Published : 27 Apr 2021 10:11 PM | Updated : 28 Apr 2021 12:37 AM

Detective Branch (DB) of Police claimed to have identified at least 313 persons who used to provide funds to the radical Islamist organisation Hefajat-e-Islam, which unleashed violence and vandalism across the country in March this year.

Besides, the detectives have so far traced over Tk six crore transaction in different bank accounts of detained Hefajat leader Mamunul Huq. The detectives were verifying the source of the money. 

"We have so far identified 313 people who financed Hefajat-e-Islam," AKM Hafiz Akhter, Additional Commissioner of DB of Dhaka Metropolitan Police (DMP), told reporters at his office on Tuesday.
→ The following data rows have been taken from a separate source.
Computed values

an N vacancy near the interface of pseudomorphic Al0.25Ga0.75N on GaN(0001), 6.1 Å into the Al0.25Ga0.75N from interface 1, the Ga face, (0001), of GaN against Al0.25Ga0.75N, at a site bonded to 1 Al + 3 Ga by TASK (remark: one site in one model; shallow levels aren't counted) → charge state with minimum formation energy at the GaN VBM 1 e, stable charge state at the CBM of GaN -1 e
interstitial H near the interface of Al2O3 on GaN(0001), 3.7 Å into the amorphous Al2O3 from interface 1, the Ga face, (0001), of GaN against Al2O3, bonded to 1 O at charge +1, bonded to 1 Al at charge -1 by TASK (remark: one site in one model; shallow levels aren't counted; its depth differs with its charge) → charge state with minimum formation energy at the GaN VBM 1 e, stable charge state at the CBM of GaN -1 e
N3≡Ga• dangling bond near the Al2SiO5/GaN(0001) interface, 0.8 Å inside GaN from interface 1, Al2SiO5/GaN on the (0001) Ga face by HSE06 (remark: one site in one model; shallow levels aren't counted) → charge state with minimum formation energy at the GaN VBM 1 e, stable charge state at the CBM of GaN 0.00 e
near-interface N dangling bond back-bonded to three Ga for Si3N4 on polar GaN faces, 1.0 Å inside GaN from interface 2, Si3N4/GaN on the (000-1) N face by HSE06 (remark: one site in one model; shallow levels aren't counted) → charge state with minimum formation energy at the GaN VBM 0.00 e, stable charge state at the CBM of GaN -1 e
gallium dangling bond back-bonded to three nitrogen atoms near the interface of SiO2 on polar GaN faces, 0.6 Å inside GaN from interface 1, SiO2/GaN on the (0001) Ga face by HISS (remark: one site in one model; shallow levels aren't counted) → charge state with minimum formation energy at the GaN VBM 1 e, stable charge state at the CBM of GaN 0.00 e
an N dangling bond (backed by three Ga) near the interface of HfO2 on GaN(0001), 1.3 Å into the GaN from interface 2, the N face, (000-1), of GaN against HfO2 by r2SCAN (remark: one site in one model; shallow levels aren't counted; the defect moves or rebonds away from this site) → charge state with minimum formation energy at the GaN VBM 1 e, stable charge state at the CBM of GaN -1 e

{"compound": "ordered In0.5Ga1.5O3", "space_group": "R3, No. 146", "system": "biaxial ε∥ = -1.6%, (0001) plane", "method": "PBEsol", "cell length a [Å]": 5.053, "lattice constant c [Å]": 13.88, "crystallographic density Dx [g cm⁻³]": 6.814, "mean nearest-neighbour distance [Å]": 1.941, "shortest O–neighbor distance in the first coordination shell [Å]": 1.915, "distance from O to its farthest first-shell neighbor [Å]": 2.253}
{"compound": "NbW4", "space_group": "Fmmm", "system": "-2% uniaxial strain along [010]", "method": "PBEsol", "cell length a [Å]": 3.184, "lattice parameter b [Å]": 4.396, "lattice constant c [Å]": 22.70, "crystallographic density Dx [g cm⁻³]": 17.32, "mean nearest-neighbour distance [Å]": 2.714, "shortest Nb–neighbor distance in the first coordination shell [Å]": 2.714}
{"compound": "HgPdBa2O4", "space_group": "P4/mmm, No. 123", "method": "PBEsol", "cell length a [Å]": 3.971, "lattice constant c [Å]": 9.693, "crystallographic density Dx [g cm⁻³]": 7.016, "mean nearest-neighbour distance [Å]": 2.176}
{"compound": "protoenstatite (magnesium metasilicate)", "system": "biaxial ε∥ = +2.4%, (001) plane", "measured": "MgSiO3 (Pbcn): a = 9.349, b = 8.929, c = 5.361 Å (diffraction, on the paper's own axes); unstrained MgSiO3 (protoenstatite, Pbcn): density 3.1 g/cm³ (293 K)", "method": "LDA", "cell length a [Å]": 9.430, "lattice parameter b [Å]": 8.827, "lattice constant c [Å]": 5.207, "crystallographic density Dx [g cm⁻³]": 3.077, "mean nearest-neighbour distance [Å]": 1.702, "shortest Si–neighbor distance in the first coordination shell [Å]": 1.603}
{"compound": "Zn2NBr", "space_group": "Pnma, No. 62", "system": "biaxial ε∥ = -2.4%, (100) plane", "method": "PBE", "cell length a [Å]": 6.399, "lattice parameter b [Å]": 6.023, "lattice constant c [Å]": 7.587, "crystallographic density Dx [g cm⁻³]": 5.103, "mean nearest-neighbour distance [Å]": 2.072, "shortest N–neighbor distance in the first coordination shell [Å]": 1.875}
{"compound": "Ni6Ge2P", "space_group": "P-62m", "system": "at 6 GPa", "method": "PBEsol", "cell length a [Å]": 6.059, "lattice constant c [Å]": 3.126, "crystallographic density Dx [g cm⁻³]": 8.829, "mean nearest-neighbour distance [Å]": 2.262, "shortest Ni–neighbor distance in the first coordination shell [Å]": 2.188, "distance from Ni to its farthest first-shell neighbor [Å]": 2.694}
{"compound": "WRe", "space_group": "Pm-3m", "system": "at 16 GPa", "method": "PBE", "cell length a [Å]": 3.099, "crystallographic density Dx [g cm⁻³]": 20.64, "mean nearest-neighbour distance [Å]": 2.684, "shortest W nearest-neighbor distance [Å]": 2.684}
{"compound": "ordered Hf0.5Zr0.5O2", "space_group": "Pc, No. 7", "system": "pressure: 4.5 GPa", "method": "PBE", "cell length a [Å]": 5.122, "lattice parameter b [Å]": 5.218, "lattice constant c [Å]": 5.290, "crystallographic density Dx [g cm⁻³]": 7.944, "mean nearest-neighbour distance [Å]": 2.083, "shortest Hf–neighbor distance in the first coordination shell [Å]": 2.053}
{"compound": "Hf2Mn3Al", "space_group": "P63/mmc", "method": "PBE", "cell length a [Å]": 4.964, "lattice constant c [Å]": 8.227}
{"compound": "Li2PdP2O7", "space_group": "Imma", "system": "+1.5% uniaxial strain along [100]", "measured": "Li2PdP2O7 (Imma): a = 7.495, b = 12.586, c = 5.812 Å (diffraction, on the paper's own axes)", "method": "PBE", "cell length a [Å]": 6.603, "lattice parameter b [Å]": 13.15, "lattice constant c [Å]": 7.244, "crystallographic density Dx [g cm⁻³]": 3.108, "mean nearest-neighbour distance [Å]": 1.657, "shortest Li–neighbor distance in the first coordination shell [Å]": 1.979}
{"compound": "Nb2W3C2N3", "space_group": "P-6m2", "system": "+1% biaxial strain in the (0001) plane", "method": "r2SCAN", "cell length a [Å]": 2.961, "lattice constant c [Å]": 14.25, "crystallographic density Dx [g cm⁻³]": 12.33, "mean nearest-neighbour distance [Å]": 2.192, "shortest N–neighbor distance in the first coordination shell [Å]": 2.188, "distance from N to its farthest first-shell neighbor [Å]": 2.251}
{"compound": "Mn3LaSrO7", "space_group": "P2_1, No. 4", "method": "PBE+U", "cell length a [Å]": 5.643, "lattice parameter b [Å]": 8.213, "lattice constant c [Å]": 7.577, "lattice parameter β (conventional cell) [°]": 92.50}
{"compound": "rock-salt tin arsenide", "system": "pressure: 1 GPa", "measured": "SnAs (rock-salt, Fm-3m) at ambient pressure: a = 5.68 Å", "method": "PBEsol", "cell length a [Å]": 5.690, "crystallographic density Dx [g cm⁻³]": 6.980, "mean nearest-neighbour distance [Å]": 2.845, "shortest Sn–neighbor distance in the first coordination shell [Å]": 2.845, "distance from Sn to its farthest first-shell neighbor [Å]": 2.845, "relative change in volume ΔV/V0 [%]": -1.315}
{"compound": "GaIn2P2As", "space_group": "Imm2, No. 44", "method": "PBEsol", "cell length a [Å]": 4.104, "lattice parameter b [Å]": 12.27, "lattice constant c [Å]": 5.811, "crystallographic density Dx [g cm⁻³]": 4.950, "mean nearest-neighbour distance [Å]": 2.437}
{"compound": "CoZr2P2", "space_group": "P6_3/mmc, No. 194", "method": "PBE", "cell length a [Å]": 3.806, "lattice constant c [Å]": 12.83}
{"compound": "CdMnPI", "space_group": "Cm", "system": "+1% biaxial strain in the (001) plane", "method": "PBEsol", "cell length a [Å]": 6.691, "lattice parameter b [Å]": 3.982, "crystallographic density Dx [g cm⁻³]": 5.620, "mean nearest-neighbour distance [Å]": 2.491, "shortest P–neighbor distance in the first coordination shell [Å]": 2.332, "distance from P to its farthest first-shell neighbor [Å]": 2.597}
{"compound": "NiPtGe", "space_group": "Pm, No. 6", "system": "biaxial ε∥ = +0.8%, (010) plane", "method": "PBE", "cell length a [Å]": 6.549, "lattice parameter b [Å]": 3.580, "lattice constant c [Å]": 7.400, "crystallographic density Dx [g cm⁻³]": 12.50, "mean nearest-neighbour distance [Å]": 2.401, "shortest Ge–neighbor distance in the first coordination shell [Å]": 2.296}
{"compound": "BiPtEu", "space_group": "P-6m2, No. 187", "system": "pressure: 2 GPa", "method": "PBEsol", "cell length a [Å]": 4.726, "lattice constant c [Å]": 3.650, "crystallographic density Dx [g cm⁻³]": 13.08, "mean nearest-neighbour distance [Å]": 2.913, "mean Eu-site bond distance (CN = 12) [Å]": 3.283}
{"compound": "Au2BiScO4", "space_group": "P-3m1", "system": "+0.75% biaxial strain in the (0001) plane", "method": "r2SCAN", "cell length a [Å]": 3.466, "crystallographic density Dx [g cm⁻³]": 9.169, "mean nearest-neighbour distance [Å]": 2.089, "shortest Sc–neighbor distance in the first coordination shell [Å]": 2.194, "distance from Sc to its farthest first-shell neighbor [Å]": 2.194, "(0001) out-of-plane strain [%]": -0.561}
{"compound": "ordered Ta0.25Nb0.75Co2", "space_group": "P-4m2, No. 115", "system": "biaxial ε∥ = -1%, (001) plane", "method": "LDA", "cell length a [Å]": 4.612, "lattice constant c [Å]": 6.653, "crystallographic density Dx [g cm⁻³]": 10.93, "mean nearest-neighbour distance [Å]": 2.436, "shortest Ta–neighbor distance in the first coordination shell [Å]": 2.706, "distance from Ta to its farthest first-shell neighbor [Å]": 2.849}
{"compound": "wurtzite AlSb", "space_group": "P63mc", "system": "+2.4% biaxial strain in the (0001) plane", "measured": "unstrained AlSb (F-43m): density 4.26 g/cm³ (300 K)", "method": "PBE", "cell length a [Å]": 4.500, "lattice constant c [Å]": 7.160, "crystallographic density Dx [g cm⁻³]": 3.934, "mean nearest-neighbour distance [Å]": 2.713, "shortest Sb–neighbor distance in the first coordination shell [Å]": 2.713, "distance from Sb to its farthest first-shell neighbor [Å]": 2.739}
{"compound": "InGaO3", "space_group": "R32", "system": "-1.5% biaxial strain in the (0001) plane", "method": "PBE", "cell length a [Å]": 5.265, "lattice constant c [Å]": 14.31, "crystallographic density Dx [g cm⁻³]": 6.744, "mean nearest-neighbour distance [Å]": 2.044, "shortest O–neighbor distance in the first coordination shell [Å]": 1.991, "distance from O to its farthest first-shell neighbor [Å]": 2.100}
{"compound": "ordered Ta0.5Nb0.5MoCo6", "space_group": "P-6m2, No. 187", "system": "biaxial ε∥ = +1%, (0001) plane", "method": "PBE", "cell length a [Å]": 5.183, "lattice constant c [Å]": 8.183, "crystallographic density Dx [g cm⁻³]": 10.23, "mean nearest-neighbour distance [Å]": 2.500, "shortest Ta–neighbor distance in the first coordination shell [Å]": 2.584, "distance from Ta to its farthest first-shell neighbor [Å]": 2.592}
{"compound": "Ga2AlN3", "space_group": "Cmc21", "system": "-0.8% biaxial strain in the (001) plane", "method": "PBEsol", "cell length a [Å]": 3.133, "lattice parameter b [Å]": 16.26, "lattice constant c [Å]": 5.147, "crystallographic density Dx [g cm⁻³]": 5.279, "mean nearest-neighbour distance [Å]": 1.901, "shortest Al–neighbor distance in the first coordination shell [Å]": 1.877}
{"compound": "Ag2W3", "space_group": "Fmmm, No. 69", "system": "biaxial ε∥ = +2.4%, (100) plane", "method": "PBEsol", "cell length a [Å]": 3.088, "lattice parameter b [Å]": 4.550, "lattice constant c [Å]": 23.40, "crystallographic density Dx [g cm⁻³]": 15.50, "mean nearest-neighbour distance [Å]": 2.721, "shortest Ag–neighbor distance in the first coordination shell [Å]": 2.749}
{"compound": "CuZn4Ca", "space_group": "Cmmm, No. 65", "method": "PBEsol", "cell length a [Å]": 5.267, "lattice parameter b [Å]": 8.976, "lattice constant c [Å]": 4.137, "crystallographic density Dx [g cm⁻³]": 6.200, "mean nearest-neighbour distance [Å]": 2.616, "shortest Ca–neighbor distance in the first coordination shell [Å]": 2.994}
{"compound": "germania", "space_group": "C222_1, No. 20", "system": "biaxial ε∥ = +2%, (001) plane", "measured": "unstrained GeO2 (phase not stated): density 4.228 g/cm³ (298 K)", "method": "PBEsol", "cell length a [Å]": 5.135, "lattice parameter b [Å]": 9.207, "lattice constant c [Å]": 8.579, "crystallographic density Dx [g cm⁻³]": 3.427, "mean nearest-neighbour distance [Å]": 1.740, "shortest O–neighbor distance in the first coordination shell [Å]": 1.726}
{"compound": "Ni5CoIr2Si8", "space_group": "Pm, No. 6", "system": "uniaxial [010] strain of +1%", "method": "PBE", "cell length a [Å]": 5.239, "lattice parameter b [Å]": 3.372, "lattice constant c [Å]": 11.64, "crystallographic density Dx [g cm⁻³]": 7.764, "mean nearest-neighbour distance [Å]": 2.309, "shortest Co–neighbor distance in the first coordination shell [Å]": 2.266}
{"compound": "ordered Ga0.6Al0.4As0.8Sb0.2", "space_group": "R3m, No. 160", "system": "biaxial ε∥ = -0.8%, (0001) plane", "method": "PBEsol", "cell length a [Å]": 4.045, "lattice constant c [Å]": 50.23, "crystallographic density Dx [g cm⁻³]": 4.789, "mean nearest-neighbour distance [Å]": 2.470, "shortest Ga–neighbor distance in the first coordination shell [Å]": 2.454, "distance from Ga to its farthest first-shell neighbor [Å]": 2.635}
{"compound": "AlNbO4", "space_group": "P-4m2", "system": "at 6 GPa", "method": "PBEsol", "cell length a [Å]": 3.349, "lattice constant c [Å]": 5.046, "crystallographic density Dx [g cm⁻³]": 5.395, "mean nearest-neighbour distance [Å]": 1.889, "mean Al-site bond distance (CN = 4) [Å]": 1.890}
{"compound": "WTa4C5", "space_group": "R-3m, No. 166", "system": "biaxial ε∥ = -1.5%, (0001) plane", "method": "PBE", "cell length a [Å]": 3.107, "lattice constant c [Å]": 39.07, "crystallographic density Dx [g cm⁻³]": 14.76, "mean nearest-neighbour distance [Å]": 2.211, "shortest C–neighbor distance in the first coordination shell [Å]": 2.195, "distance from C to its farthest first-shell neighbor [Å]": 2.226}
{"compound": "MgH2MoO5", "space_group": "P-1, No. 2", "system": "uniaxial [001] strain of +2%", "measured": "MgH2MoO5 (P-1): a = 5.662, b = 5.861, c = 6.869 Å (diffraction, on the paper's own axes)", "method": "PBE", "cell length a [Å]": 5.731, "lattice parameter b [Å]": 5.838, "lattice constant c [Å]": 7.138, "crystallographic density Dx [g cm⁻³]": 3.013, "mean nearest-neighbour distance [Å]": 1.544, "shortest Mg–neighbor distance in the first coordination shell [Å]": 2.078}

The DB official said some Hefajat leaders including former joint secretary general Mamunul Haque, Dhaka City unit president Junaid Al Habib, and Maulana Khaled Saifullah Ayubi met at the wedding programme of then secretary general Junaid Babunagari and planned to remove Shah Ahmad Shafi, the founder of the organisation.

Later, they created anarchy at Hathazari Madrasa in Chattogram and drove away Hefajat leaders loyal to Shafi, he said. 

The DB officials said Mamunul is on seven-day remand again in two cases. They would show him arrested in other cases for interrogation, if needed.

Over a dozen top ranking leaders of the recently dissolved Hefajat central committee were arrested in cases filed following violence in 2013 and March this year.

Different wings of the police, including DB, Criminal Investigation Department (CID) and Police Bureau of Investigation (PBI) are investigating the cases in support of Rapid Action Battalion (RAB).

It is widely known that the radical and extremist organisation Hefajat-e-Islam had been trying to destabilize the country through anarchy and destructive violence. For this purpose, they are trying to fish in troubled waters by misleading the innocent and religious people of the country.

Backed by BNP, Jamaate Islam and other vested quarters, this Islamist organisations had also been spreading rumours and communalism through various ways, including social media.

In the face of the legal action, the committee of the Hefajat-e-Islam was dissolved and a five- member convening committee was formed.